With this in mind, I try to pick up fiction that features marriage in its many forms: before meeting that special someone, during the period of courtship, while engaged, the wedding, the marriage itself, and, at times, the divorce. My purpose is both to increase my understanding of marriage as an individual, but also, to understand how a writer can contribute to the conversation about marriage: what is a healthy marriage? What does it look like? What is a healthy romance that can lead to this healthy marriage? Ad nauseum. While Disney Princesses, many romantic comedies, and many romance books warp our perception of romance into an unhealthy, superficial one, some movies, television shows, and book do convey light hearted romances that also elevate the conversation.
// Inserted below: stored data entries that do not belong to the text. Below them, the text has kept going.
Relaxed structures: Mo3Ba on amorphous Al2O3

The learned potential PET-MAD made the oxide and the electrode by melting and quenching. DFT then relaxed the atoms toward forces of 0.1 eV/Å.

A periodic stack of oxide and electrode (Al58Ba11Mo33O87), relaxed in r2SCAN:
189
Lattice="10.5 0 0 0 10.5 0 0 0 27.3211" pbc="T T T"
O 1.389 1.832 0.079
Al 2.946 5.778 0.212
O 6.31 3.513 0.326
O 2.69 3.97 0.251
O 9.158 4.505 0.318
Al 0.395 0.385 0.503
O 6.622 5.994 0.509
Al 5.83 1.812 0.578
O 4.066 1.385 0.778
O 1.789 9.744 0.92
Al 3.614 10.111 0.908
Al 2.728 2.495 1.127
O 1.181 6.013 1.078
Al 1.233 7.854 1.103
Al 7.578 4.666 1.238
Al 5.745 7.492 1.191
O 9.844 8.164 1.322
Al 10.26 5.182 1.534
O 4.146 6.472 1.559
O 5.012 9.306 1.678
O 10.212 1.016 2.025
O 6.343 1.31 2.192
O 8.849 5.998 2.335
O 6.683 7.556 2.686
O 2.042 7.771 2.749
Al 8.546 7.87 2.738
O 8.129 9.653 2.663
Al 6.359 10.049 2.717
O 2.333 2.281 2.84
O 0.287 4.027 2.761
Al 0.536 2.292 2.938
O 7.481 3.99 2.866
Al 3.343 6.503 3.175
Al 9.275 0.327 3.482
Al 6.706 2.543 3.552
O 2.74 4.916 3.767
Al 8.171 5.399 3.934
O 4.98 2.854 4.11
Al 1.13 8.309 4.132
O 7.924 1.356 4.166
Al 3.153 3.111 4.271
Al 0.893 4.875 4.339
O 10.275 9.438 4.303
O 5.891 9.496 4.322
O 10.443 1.553 4.386
Al 6.113 7.563 4.441
O 8.478 7.276 4.466
O 4.272 7.263 4.559
O 6.518 5.763 4.709
O 9.579 4.793 4.883
O 0.936 6.665 4.868
O 2.252 9.121 5.217
O 1.525 3.445 5.35
O 7.058 3.211 5.569
O 3.488 1.726 5.698
Al 5.212 2.42 5.907
Al 7.993 1.65 5.974
Al 0.442 2.104 5.96
Al 3.466 8.015 5.994
Al 2.806 0.135 6.074
Al 5.939 9.808 6.062
Al 10.201 9.79 6.135
Al 6.454 4.794 6.178
Al 8.284 7.368 6.25
O 6.688 8.158 6.254
O 8.754 0.126 6.407
O 6.238 1.018 6.418
O 1.077 0.501 6.585
Al 9.399 4.532 6.636
O 4.222 9.553 6.606
O 9.445 2.745 6.72
Al 0.793 6.851 6.674
O 4.985 3.999 6.764
O 9.938 8.071 6.757
O 7.965 5.624 6.901
O 2.486 7.073 7.093
O 0.278 5.337 7.36
Ba 2.822 4.49 7.945
Ba 1.627 10.167 10.436
Ba 6.483 9.544 11.03
Ba 5.882 5.536 11.109
Ba 0.778 6.065 11.262
Ba 9.186 2.628 11.493
Mo 10.348 8.997 12.722
Ba 3.604 2.12 12.851
Mo 2.883 8.104 13.062
Mo 8.492 7.51 13.599
Mo 10.081 0.641 13.807
Mo 7.633 10.204 13.795
Mo 7.2 2.261 13.959
Mo 6.683 4.832 13.997
Mo 9.264 4.992 14.041
Mo 3.601 5.822 13.981
Mo 5.801 7.469 14.035
Mo 4.958 9.805 14.373
Mo 0.829 6.91 14.526
Mo 1.442 4.348 14.605
Mo 2 9.643 14.591
Mo 9.746 2.824 15.247
Mo 4.689 3.951 15.236
Mo 9.788 9.129 15.4
Mo 5.89 1.562 15.802
Mo 3.633 8.01 15.789
Mo 8.402 6.699 16.008
Mo 8.293 0.796 16.087
Mo 7.488 3.889 16.134
Mo 6.754 9.035 16.108
Mo 5.532 6.236 16.367
Mo 2.678 5.624 16.536
Mo 10.424 5.117 16.742
Mo 0.889 7.808 16.93
Mo 8.712 8.949 17.624
Ba 1.689 0.562 17.673
Mo 7.778 5.314 18.358
Mo 6.659 7.317 18.445
Mo 3.3 7.849 18.376
Ba 4.45 3.578 18.566
Mo 9.796 6.671 18.607
Mo 2.004 5.93 18.889
Ba 8.72 2.438 19.088
O 3.036 9.589 19.535
Ba 5.754 10.269 19.855
O 0.594 2.274 20.419
O 2.592 4.541 20.479
Al 4.679 7.182 20.608
O 6.406 7.687 20.573
Al 6.553 4.605 20.729
O 6.012 2.829 20.84
O 0.641 9.728 20.876
O 4.955 5.451 21.097
Al 0.544 6.385 21.058
Al 2.348 9.107 21.146
O 9 0.341 21.348
Al 0.21 0.868 21.336
Al 1.316 3.606 21.277
O 9.562 7.354 21.251
Al 7.789 7.053 21.479
O 1.81 7.445 21.835
O 4.2 8.637 21.78
Al 9.605 9.086 21.789
Al 3.745 4.441 21.938
O 7.395 5.447 22.23
O 6.765 0.54 22.322
O 0.465 4.896 22.257
O 2.548 3.033 22.4
Al 5.904 2.124 22.509
O 7.924 8.499 22.552
O 2.37 10.185 22.73
Al 8.547 1.243 22.925
O 10.426 1.351 23.06
O 4.934 3.585 23.075
O 4.514 1.003 23.239
O 7.59 2.764 23.169
Al 4.078 9.659 23.277
O 3.387 5.549 23.386
Al 2.461 7.026 23.405
O 10.365 9.225 23.391
Al 7.051 9.698 23.419
Al 3.249 2.119 23.722
Al 7.511 4.464 23.707
Al 1.038 0.106 23.921
Al 0.238 5.089 24.012
O 0.915 6.707 24.308
O 3.302 8.276 24.3
O 8.179 0.183 24.399
O 5.669 9.355 24.418
O 9.043 4.845 24.538
Al 4.425 4.628 24.551
O 1.946 1.429 24.756
Al 0 8.197 24.789
O 6.254 4.749 24.964
O 3.517 3.218 25.132
O 0.716 4.026 25.414
O 1.16 9.453 25.444
Al 1.964 2.846 25.945
O 9.266 7.745 25.853
Al 2.704 8.723 25.873
Al 8.242 0.835 26.026
O 8.868 2.372 26.007
Al 9.513 3.903 26.007
O 4.235 5.558 26.21
Al 5.798 9.606 26.176
O 6.517 0.715 26.64
O 4.059 9.627 26.568
Al 5.822 4.963 26.663
O 2.368 7.467 27.012
O 9.342 10.326 27.026
O 6.855 8.559 27.223
Al 8.744 8.614 27.215

A periodic stack of oxide and electrode (Al58Ba11Mo33O87), relaxed in r2SCAN:
189
Lattice="10.5 0 0 0 10.5 0 0 0 27.9776" pbc="T T T"
O 4.668 2.704 0.086
O 10.304 7.677 0.15
O 5.894 0.046 0.197
O 4.068 5.61 0.285
O 6.888 4.486 0.366
Al 5.851 8.858 0.39
O 0.538 1.892 0.57
Al 0.792 3.653 0.63
Al 5.221 4.316 0.661
O 7.579 8.343 0.72
Al 5.672 1.496 1.028
Al 2.525 5.567 1.175
O 0.494 9.869 1.224
Al 8.045 3.699 1.366
O 7.405 1.984 1.493
O 9.81 4.197 1.454
O 4.585 8.427 1.465
O 2.287 3.87 1.712
Al 0.351 8.189 1.914
O 1.703 6.908 1.983
Al 0.746 0.885 2.093
Al 7.764 7.912 2.449
O 4.709 1.576 2.549
O 4.976 4.234 2.47
O 9.35 7.124 2.527
Al 8.063 0.795 2.672
Al 3.463 2.966 2.756
O 2.285 1.185 2.875
O 7.932 4.66 2.908
Al 9.593 5.375 2.864
O 6.311 6.974 2.903
O 9.77 1.152 3.036
Al 4.734 7.89 3.076
O 7.709 9.563 3.145
Al 6.282 5.211 3.285
Al 3.767 0.433 3.564
O 3.658 6.646 3.765
Al 1.824 6.921 3.807
O 0.83 8.452 3.784
O 0.594 5.392 3.912
O 4.462 9.359 4.105
O 7.56 1.478 4.198
O 2.862 3.486 4.392
Al 9.329 1.495 4.876
Al 1.221 3.951 4.906
O 6.391 5.237 5.006
Al 7.827 9.446 5.002
O 10.42 2.833 5.092
O 3.863 1.157 5.16
O 7.74 7.777 5.258
O 9.403 10.208 5.292
Al 0.341 9.129 5.444
Al 3.745 6.388 5.618
O 2.015 6.742 5.595
Al 6.83 1.593 5.804
Al 3.798 2.921 5.884
O 9.167 5.373 5.859
O 6.505 10.277 5.931
Al 7.622 6.226 5.974
Al 4.938 9.295 5.959
Al 0.291 6.196 6.098
O 4.84 7.584 6.162
O 1.52 10.119 6.237
O 5.617 2.795 6.258
O 4.058 4.779 6.348
O 8.393 2.176 6.381
O 0.97 4.606 6.539
Al 5.794 4.553 6.519
Al 2.892 0.589 6.583
O 10.431 7.831 6.577
Al 9.546 3.657 6.709
O 2.791 2.237 7.145
O 4.05 9.989 7.329
O 6.878 5.519 7.447
Ba 1.678 8.583 8.598
Ba 1.59 3.526 8.965
Ba 5.76 10.088 9.732
Ba 7.84 4.827 9.798
Mo 0.161 10.168 11.735
Mo 2.957 5.072 11.777
Mo 1.381 1.988 11.955
Mo 4.116 2.719 11.985
Mo 1.718 7.503 11.966
Mo 0.302 5.088 12.139
Mo 9.414 7.823 12.114
Mo 2.916 10.368 12.15
Mo 9.354 2.758 12.48
Mo 5.519 5.559 12.504
Mo 4.244 7.986 12.47
Mo 8.253 0.207 12.567
Mo 6.656 2.743 12.636
Mo 5.54 0.275 12.944
Mo 6.8 8.192 13.054
Mo 8.223 5.723 13.262
Mo 0.407 0.871 13.909
Mo 1.611 3.686 13.939
Mo 3.019 6.113 14.096
Mo 1.584 8.722 14.1
Mo 4.336 3.6 14.163
Mo 3.095 0.941 14.312
Mo 9.354 8.758 14.255
Mo 0.129 6.335 14.373
Mo 8.281 1.225 14.736
Mo 6.965 3.913 14.748
Mo 5.548 6.368 14.708
Mo 9.645 3.697 14.811
Mo 4.253 8.901 14.811
Mo 5.56 1.327 15.14
Mo 6.92 9.621 15.272
Mo 1.243 4.981 16.062
Mo 2.53 7.29 16.111
Ba 7.977 6.559 16.724
Ba 0.458 10.279 16.912
Ba 4.29 4.328 17.388
Ba 8.223 2.441 17.954
Ba 4.454 10.084 17.959
Ba 0.426 6.096 19.151
Ba 6.431 7.629 20.4
O 8.762 3.236 20.682
Al 7.389 4.332 20.72
O 5.437 0.117 20.815
O 3.962 8.111 20.821
O 2.136 5.469 21.03
O 1.229 8.029 20.986
Al 2.667 7.088 21.423
O 2.588 0.032 21.531
O 0.781 2.719 21.537
O 6.08 3.061 21.49
Al 4.182 9.681 21.592
O 10.327 0.262 21.691
Al 6.319 1.303 21.785
O 3.187 2.951 21.829
Al 1.086 9.547 21.759
Al 9.547 2.202 21.873
Al 9.04 6.825 21.875
O 8.028 1.036 21.993
Al 1.774 4.114 22.014
Al 2.056 1.602 22.125
O 7.6 5.676 22.143
O 8.323 8.491 22.064
Al 4.662 3.723 22.33
O 4.914 5.443 22.361
Al 8.854 10.069 22.519
O 2.643 7.162 23.246
O 4.672 9.176 23.2
O 5.686 1.153 23.427
Al 6.342 5.533 23.388
O 9.926 6.678 23.453
O 0.932 9.166 23.506
O 9.708 2.787 23.637
O 1.584 1.305 23.806
O 1.698 4.211 23.825
Al 0.993 7.453 23.881
O 4.453 3.53 24.132
O 6.877 4.021 24.228
Al 4.129 7.659 24.154
O 5.934 7.029 24.3
O 9.216 10.344 24.254
Al 0.491 0.051 24.635
Al 5.084 10.33 24.601
Al 5.848 2.462 24.687
Al 0.874 2.734 24.705
Al 8.464 3.363 24.769
Al 3.139 4.405 24.926
Al 9.489 6.263 25.161
O 6.699 9.688 25.277
O 7.532 1.954 25.432
O 3.703 6.065 25.418
O 3.879 9.041 25.425
O 0.648 6.859 25.532
Al 8.125 0.291 25.594
O 9.289 4.631 25.611
Al 6.723 7.938 25.574
O 4.763 1.312 25.653
O 0.14 1.533 25.844
O 2.475 3.15 26.034
O 8.398 7.504 26.001
O 0.989 9.669 26.139
Al 2.663 9.443 26.657
Al 3.564 1.911 26.793
Al 4.093 6.827 26.974
O 5.631 7.707 26.972
O 9.047 10.214 27.052
Al 1.057 6.889 27.209
Al 0.351 0.483 27.333
O 2.705 0.521 27.4
O 2.608 7.76 27.353
Al 8.89 8.487 27.49
O 1.317 5.25 27.846

A periodic stack of oxide and electrode (Al58Ba11Mo33O87), relaxed in r2SCAN:
189
Lattice="10.5 0 0 0 10.5 0 0 0 28.3586" pbc="T T T"
Al 3.805 1.528 0.136
O 8.071 9.899 0.079
O 4.695 3.059 0.229
O 5.77 7.834 0.333
Al 9.377 5.535 0.426
O 5.153 0.233 0.517
Al 2.122 5.863 0.51
Al 4.495 9.087 0.613
O 8.813 3.825 0.675
Al 6.308 3.481 0.78
Al 9.902 9.873 0.779
Al 6.857 0.304 0.97
O 7.231 2 1.038
O 8.276 6.677 0.984
O 9.95 1.106 1.062
O 0.474 5.391 1.087
O 1.254 9.829 1.052
O 2.38 7.436 1.349
Al 1.327 1.102 1.507
Al 6.678 6.748 1.51
O 5.856 5.11 1.608
Al 9.003 2.407 1.814
O 3.117 1.578 2.019
O 2.668 4.829 2.068
O 9.564 8.984 2.256
O 4.128 9.185 2.374
O 0.396 2.853 2.523
Al 0.977 4.541 2.588
Al 4.317 5.071 2.567
O 6.895 10.043 2.65
Al 3.016 7.881 2.896
O 6.923 7.446 3.199
Al 8.115 8.814 3.245
O 0.925 0.43 3.337
O 8.253 2.322 3.386
O 4.283 6.668 3.354
Al 3.755 2.275 3.497
Al 0.304 9.294 3.524
Al 5.284 9.976 3.499
O 4.694 3.82 3.753
O 5.17 1.202 4.027
O 1.691 8.24 4.032
Al 0.746 1.996 4.074
O 0.447 5.06 4.121
Al 7.013 1.781 4.45
Al 5.602 7.253 4.443
O 2.326 2.751 4.538
O 9.323 8.922 4.604
O 5.164 8.889 4.861
O 7.542 0.526 5.524
O 10.374 1.655 5.528
Al 5.317 4.177 5.462
O 5.989 5.864 5.497
O 6.693 3.078 5.671
Al 10.415 5.339 5.725
O 2.571 6.042 5.738
Al 2.495 4.286 5.809
Al 1.8 7.607 5.797
O 8.755 4.92 6.118
O 0.106 7.07 6.217
Al 9.024 0.749 6.327
Al 9.317 8.326 6.287
O 3.992 3.654 6.421
O 0.898 4.056 6.656
Al 7.376 5.991 6.69
O 2.053 9.09 6.726
Ba 4.004 0.484 6.753
O 7.856 7.607 6.8
Al 7.899 3.54 6.931
Al 0.347 2.429 7.081
O 9.794 9.846 7.104
O 9.028 2.269 7.463
O 1.357 1.243 7.848
O 7.001 4.729 7.882
Al 0.999 9.916 7.992
Ba 6.322 4.814 10.476
Ba 10.436 7.368 10.487
Ba 1.665 1.486 10.935
Ba 4.161 8.86 10.959
Ba 7.874 0.747 11.158
Mo 4.745 2.337 12.26
Mo 8.249 6.66 13.147
Mo 0.067 5.226 13.156
Mo 2.885 3.917 13.332
Mo 2.874 6.573 13.251
Mo 8.439 4.017 13.468
Mo 5.12 5.138 13.54
Mo 5.825 7.793 13.65
Mo 0.638 7.903 13.583
Mo 0.69 2.743 13.914
Mo 8.685 9.086 13.873
Mo 6.095 10.377 13.972
Mo 3.617 1.369 14.079
Mo 6.352 2.547 14.056
Mo 3.368 9.065 14.082
Mo 0.953 0.074 14.32
Mo 8.89 1.397 14.316
Mo 1.852 5.391 15.225
Mo 7.1 5.246 15.317
Mo 9.479 6.613 15.307
Mo 4.349 6.54 15.726
Mo 1.78 8.038 15.729
Mo 9.692 4.028 15.767
Mo 4.409 4.056 15.798
Mo 6.96 7.984 15.759
Mo 1.889 2.693 16.011
Mo 7.286 0.177 16.119
Mo 9.753 9.423 16.072
Mo 4.572 9.3 16.151
Mo 5.022 1.561 16.266
Mo 2.199 0.136 16.394
Mo 7.305 2.911 16.431
Mo 9.916 1.536 16.491
Ba 1.154 6.643 18.484
Ba 7.13 5.648 18.604
Ba 3.2 3.109 18.936
Ba 6.675 10.2 19.296
Ba 0.492 0.288 19.628
O 9.361 5.823 20.239
Al 9.149 7.624 20.385
O 1.428 5.06 20.719
O 0.054 2.685 20.821
O 0.309 8.279 20.799
Al 10.238 4.436 20.871
O 8.948 0.507 21.516
O 3.952 3.856 21.491
O 2.611 1.062 21.664
Al 9.429 2.117 22.049
O 6.538 5.737 21.968
O 8.311 8.081 22.033
O 8.819 3.841 22.134
Al 2.282 5.317 22.218
Al 3.796 10.314 22.228
Al 1.101 8.245 22.343
Al 2.984 2.593 22.354
Al 5.049 4.848 22.426
O 2.815 8.706 22.417
Al 8.882 9.664 22.638
O 3.847 6.1 22.829
Al 7.059 7.209 22.902
Al 7.599 4.662 23.04
O 1.211 6.58 23.01
O 1.936 3.835 23.177
O 0.027 9.299 23.373
O 6.102 3.813 23.545
Al 3.929 7.825 23.569
O 5.729 8.097 23.559
O 9.51 1.866 23.842
O 3.78 2.342 23.878
O 7.684 10.062 23.862
O 7.876 6.09 24.097
O 4.189 10.069 24.103
Al 5.961 9.863 24.415
Al 5.321 2.58 24.675
O 10.096 4.795 24.747
Al 0.849 6.036 24.654
Al 2.753 3.598 24.873
Al 8.277 1.002 24.978
O 6.473 1.302 25.029
Al 10.223 3.055 25.015
O 3.242 7.866 25.215
Al 0.187 9.236 25.17
O 2.323 5.311 25.293
O 10.326 7.406 25.27
O 1.373 2.575 25.559
Al 8.876 6.337 25.586
O 4.369 3.613 25.786
O 1.604 10.076 25.825
O 9.249 10.151 25.819
Al 3.638 9.627 25.935
O 8.874 2.525 26.121
O 5.548 9.185 26.085
Al 3.167 6.468 26.416
O 7.789 7.614 26.428
Al 1.957 1.187 26.538
O 5.063 6.244 26.451
O 3.698 0.891 26.648
Al 6.027 7.649 26.827
O 9.091 5.3 27.026
Al 8.687 8.999 27.067
Al 4.85 4.486 27.221
Al 8.326 3.709 27.28
O 1.687 6.916 27.39
O 6.636 4.096 27.471
O 3.307 8.973 27.699
O 3.379 5.23 27.841
O 10.276 8.725 27.79
O 1.945 1.66 28.235
Al 1.629 8.474 28.281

Honeymoon Hotel happens to be just that. Author Hester Browne brought to life a beautiful, old-fashioned hotel where Rosie, an events manager, works. A big chunk of the events she plans are weddings, through which she has gained a reputation for putting together the most romantic, polished weddings. But her personal romance is anything but polished, and when newcomer Joe challenges the way Rosie runs weddings at the hotel, she finds herself also challenged to reconsider some of her personal beliefs about marriage itself.
Browne is a wonderful storyteller. The Bonneville Hotel come to life and vividly so, its description expertly weaved through a story I couldn’t stop reading. While the ending was obvious pretty much from the beginning, it truly is the journey that makes the book worth reading. It follows the stereotypical formula of boy meets girl; chemistry flares; drama ensues; when things look like they can’t get worse, they do; boy and girl realise they can’t live without each other; they live happily ever after. But at the same time, Browne delves into this formula to bring out some interesting points of reflection. And because she does not provide answers, only questions, Honeymoon Hotel doesn’t ever swerve into patronizing territory.
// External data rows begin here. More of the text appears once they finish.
Relaxed point defects in Ga2O3 (C2/m)

Each is one defect in a periodic cell, named by the atoms that it adds and removes. Nearby atoms may have rearranged, and its site needn't be the most stable one. Unless it was free, the lattice is the bulk crystal's, which may come from another functional.

One interstitial P atom (Ga32O48P, charge -3), loosely relaxed in r2SCAN:
81
Lattice="7.5162 1.5195 -5.6376 -6.1277 7.5977 -0.0024 4.7393 7.5977 5.6424" pbc="T T T"
O 3.421 6.006 -5.254
Ga 5.357 6.038 -4.589
Ga 5.169 2.968 -4.525
O 1.034 7.563 -4.239
Ga 2.086 6.089 -3.973
Ga 2.038 9.144 -3.979
O 4.48 1.362 -3.418
O 6.619 2.549 -3.435
O 4.905 4.566 -3.398
O 5.128 7.519 -3.383
O 2.609 3.116 -2.249
O 2.604 6.12 -2.219
O 8.694 7.568 -2.237
O 2.658 9.124 -2.188
O 2.566 12.119 -2.225
Ga -0.557 9.227 -1.899
Ga 5.525 4.551 -1.668
Ga -0.656 6.121 -1.687
Ga 5.394 10.645 -1.667
Ga 5.457 7.585 -1.599
O 6.446 9.137 -1.501
O 0.338 4.59 -1.439
O 6.479 6.079 -1.37
O 0.338 7.665 -1.449
O 6.421 12.143 -1.335
Ga 2.429 1.557 -1.167
Ga 8.359 6.059 -1.077
Ga 8.317 9.087 -1.079
Ga 2.254 4.623 -1.032
Ga 2.261 7.635 -1.031
Ga 2.234 10.62 -1.019
O 0.298 10.668 -1.043
O 4.209 4.671 -0.376
O -1.941 6.015 -0.364
O -1.952 9.151 -0.41
O 4.109 13.677 -0.368
O 4.132 7.594 -0.314
O 10.135 9.082 -0.338
O 4.103 10.682 -0.334
P 0.493 1.562 -0.058
O 2.026 6.145 0.293
O 8.14 7.545 0.278
O 8.127 10.651 0.331
O 2.032 12.216 0.328
O 2.108 9.123 0.398
O 2.276 3.483 0.498
O -3.935 7.175 0.595
Ga 3.957 6.074 1.037
Ga -2.095 10.673 1.028
Ga 3.9 12.186 1.037
Ga 3.873 15.201 1.046
Ga -2.158 7.546 1.087
O 5.945 9.113 1.075
O -0.247 7.601 1.333
Ga 3.942 9.116 1.337
O -0.249 4.517 1.397
O 5.88 6.122 1.41
O 5.805 12.16 1.407
O -0.241 10.653 1.508
Ga 0.834 3.008 1.602
Ga 0.731 6.057 1.627
Ga 6.798 10.634 1.642
Ga 6.894 7.638 1.671
Ga 0.748 9.115 1.66
Ga 0.759 12.195 1.69
O 3.724 4.582 2.246
O 3.35 7.418 2.219
O -2.519 9.129 2.173
O 3.323 10.832 2.218
O 3.526 13.697 2.201
O 4.748 9.135 3.155
O 1.194 9.105 3.439
O 1.128 12.189 3.483
O 1.154 15.148 3.463
Ga 4.022 7.643 4.003
Ga 4.043 10.644 4.001
Ga -2.029 12.188 4.01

This book features, at the end, questions for use in a book club setting, where I think this book would do really well. One of the questions that can be discussed is that of a healthy versus an unhealthy relationship. The book’s two main characters are professional, beautiful, smart, successful women who are both caught in unhealthy relationships. Not only that, but these women either make excuses for their partner’s bad behaviour, or don’t see the behaviour as bad in the first place. This of course is not only a question worth asking in the context of a romantic relationship, but also in the context of any relationship.
Honeymoon Hotel is the first Hester Browne book I have read, but certainly not the last one. It makes for an enjoyable and relaxing read which generates some great reflections on topics such as relationships, romance, and marriage. It’s also a great book to read with other friends before embarking on a road trip, ensuring that the music level will be down and the conversation level, up.